From the entries that follow, copy exactly the lines beginning at the line holding "AsO2, Br substituting" and continuing through the line holding "Ni$_4$PtFe$_2$ in Cm, No.".

Saved entries
═══

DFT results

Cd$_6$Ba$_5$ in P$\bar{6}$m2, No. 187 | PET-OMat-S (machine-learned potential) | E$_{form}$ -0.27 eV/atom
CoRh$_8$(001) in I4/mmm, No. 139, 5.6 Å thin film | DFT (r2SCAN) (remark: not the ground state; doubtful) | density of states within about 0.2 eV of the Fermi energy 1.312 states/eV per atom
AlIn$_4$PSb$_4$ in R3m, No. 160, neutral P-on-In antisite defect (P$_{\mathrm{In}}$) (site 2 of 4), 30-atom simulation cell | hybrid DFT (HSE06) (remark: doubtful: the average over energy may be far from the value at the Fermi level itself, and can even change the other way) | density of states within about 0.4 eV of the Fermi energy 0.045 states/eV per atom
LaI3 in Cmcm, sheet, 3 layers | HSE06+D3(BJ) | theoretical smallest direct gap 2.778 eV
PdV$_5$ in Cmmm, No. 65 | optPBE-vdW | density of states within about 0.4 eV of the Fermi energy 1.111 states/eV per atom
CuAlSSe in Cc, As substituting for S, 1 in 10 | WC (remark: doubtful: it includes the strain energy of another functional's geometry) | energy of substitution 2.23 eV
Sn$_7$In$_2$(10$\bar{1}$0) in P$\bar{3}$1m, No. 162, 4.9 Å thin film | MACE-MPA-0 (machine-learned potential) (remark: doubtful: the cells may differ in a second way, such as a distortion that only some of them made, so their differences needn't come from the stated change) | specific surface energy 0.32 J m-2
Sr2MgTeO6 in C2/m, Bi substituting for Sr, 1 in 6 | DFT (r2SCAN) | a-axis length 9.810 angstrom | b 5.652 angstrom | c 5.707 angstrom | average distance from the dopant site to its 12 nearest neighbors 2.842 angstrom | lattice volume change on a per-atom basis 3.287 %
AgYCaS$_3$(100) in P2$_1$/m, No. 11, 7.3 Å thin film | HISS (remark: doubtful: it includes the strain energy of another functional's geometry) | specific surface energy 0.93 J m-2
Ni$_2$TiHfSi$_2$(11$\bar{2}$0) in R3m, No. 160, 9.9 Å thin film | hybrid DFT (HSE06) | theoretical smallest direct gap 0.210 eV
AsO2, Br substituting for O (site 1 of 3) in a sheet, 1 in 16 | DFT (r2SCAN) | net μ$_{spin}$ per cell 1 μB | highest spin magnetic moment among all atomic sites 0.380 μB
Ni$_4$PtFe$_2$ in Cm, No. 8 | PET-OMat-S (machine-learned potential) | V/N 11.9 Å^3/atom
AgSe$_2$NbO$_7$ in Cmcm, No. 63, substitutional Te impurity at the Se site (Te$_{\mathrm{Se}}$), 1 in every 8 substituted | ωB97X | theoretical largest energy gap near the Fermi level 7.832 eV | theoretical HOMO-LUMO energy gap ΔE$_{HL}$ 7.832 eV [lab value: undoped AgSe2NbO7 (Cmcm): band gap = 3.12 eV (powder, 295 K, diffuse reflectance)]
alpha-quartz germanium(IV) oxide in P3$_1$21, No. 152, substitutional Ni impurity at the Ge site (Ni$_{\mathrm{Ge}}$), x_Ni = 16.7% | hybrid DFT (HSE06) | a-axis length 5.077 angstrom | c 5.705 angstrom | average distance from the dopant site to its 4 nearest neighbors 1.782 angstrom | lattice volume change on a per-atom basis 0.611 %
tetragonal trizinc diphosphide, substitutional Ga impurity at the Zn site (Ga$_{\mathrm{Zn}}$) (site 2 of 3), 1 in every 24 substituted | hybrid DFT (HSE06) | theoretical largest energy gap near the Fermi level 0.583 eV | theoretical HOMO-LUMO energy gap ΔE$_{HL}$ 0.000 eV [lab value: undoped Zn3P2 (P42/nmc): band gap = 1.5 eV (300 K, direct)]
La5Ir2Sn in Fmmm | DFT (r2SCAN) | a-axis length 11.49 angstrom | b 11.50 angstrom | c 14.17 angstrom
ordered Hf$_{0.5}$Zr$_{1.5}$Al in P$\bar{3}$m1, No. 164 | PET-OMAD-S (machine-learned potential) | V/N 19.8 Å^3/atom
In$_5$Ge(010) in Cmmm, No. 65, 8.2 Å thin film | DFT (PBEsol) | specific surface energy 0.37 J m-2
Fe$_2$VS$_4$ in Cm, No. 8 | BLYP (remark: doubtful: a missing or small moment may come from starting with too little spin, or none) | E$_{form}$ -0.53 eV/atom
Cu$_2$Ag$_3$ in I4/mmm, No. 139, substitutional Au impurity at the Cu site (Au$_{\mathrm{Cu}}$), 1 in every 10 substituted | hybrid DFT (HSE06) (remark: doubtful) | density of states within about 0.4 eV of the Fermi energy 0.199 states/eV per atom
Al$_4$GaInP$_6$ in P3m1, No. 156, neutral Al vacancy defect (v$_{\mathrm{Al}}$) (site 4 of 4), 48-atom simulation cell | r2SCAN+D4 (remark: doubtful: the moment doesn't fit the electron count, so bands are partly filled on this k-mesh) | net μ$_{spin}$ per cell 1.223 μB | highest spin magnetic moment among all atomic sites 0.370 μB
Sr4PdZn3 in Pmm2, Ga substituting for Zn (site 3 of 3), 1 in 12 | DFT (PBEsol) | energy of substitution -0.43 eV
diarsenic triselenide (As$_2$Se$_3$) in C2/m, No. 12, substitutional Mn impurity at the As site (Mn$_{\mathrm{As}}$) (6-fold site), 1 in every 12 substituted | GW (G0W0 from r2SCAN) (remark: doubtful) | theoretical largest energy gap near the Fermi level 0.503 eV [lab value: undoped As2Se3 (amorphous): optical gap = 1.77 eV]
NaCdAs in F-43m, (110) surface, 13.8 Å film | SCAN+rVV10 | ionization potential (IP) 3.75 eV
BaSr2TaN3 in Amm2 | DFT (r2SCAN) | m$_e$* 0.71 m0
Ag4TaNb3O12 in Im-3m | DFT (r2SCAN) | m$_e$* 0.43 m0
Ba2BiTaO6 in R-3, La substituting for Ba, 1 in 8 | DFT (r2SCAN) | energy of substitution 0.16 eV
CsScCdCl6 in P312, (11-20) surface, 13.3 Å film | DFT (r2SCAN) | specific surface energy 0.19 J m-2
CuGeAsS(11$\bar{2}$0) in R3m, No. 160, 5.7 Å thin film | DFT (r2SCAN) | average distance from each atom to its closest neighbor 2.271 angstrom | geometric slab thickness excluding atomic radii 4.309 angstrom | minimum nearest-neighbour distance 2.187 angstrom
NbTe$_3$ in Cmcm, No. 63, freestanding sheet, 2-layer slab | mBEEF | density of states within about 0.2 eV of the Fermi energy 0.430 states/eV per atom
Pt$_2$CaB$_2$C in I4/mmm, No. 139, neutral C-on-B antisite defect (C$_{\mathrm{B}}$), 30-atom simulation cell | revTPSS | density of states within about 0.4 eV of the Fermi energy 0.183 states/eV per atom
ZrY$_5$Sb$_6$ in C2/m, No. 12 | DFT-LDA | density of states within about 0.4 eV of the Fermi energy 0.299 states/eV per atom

═══

Exercise solution
AsO2, Br substituting for O (site 1 of 3) in a sheet, 1 in 16 | DFT (r2SCAN) | net μ$_{spin}$ per cell 1 μB | highest spin magnetic moment among all atomic sites 0.380 μB
Ni$_4$PtFe$_2$ in Cm, No. 8 | PET-OMat-S (machine-learned potential) | V/N 11.9 Å^3/atom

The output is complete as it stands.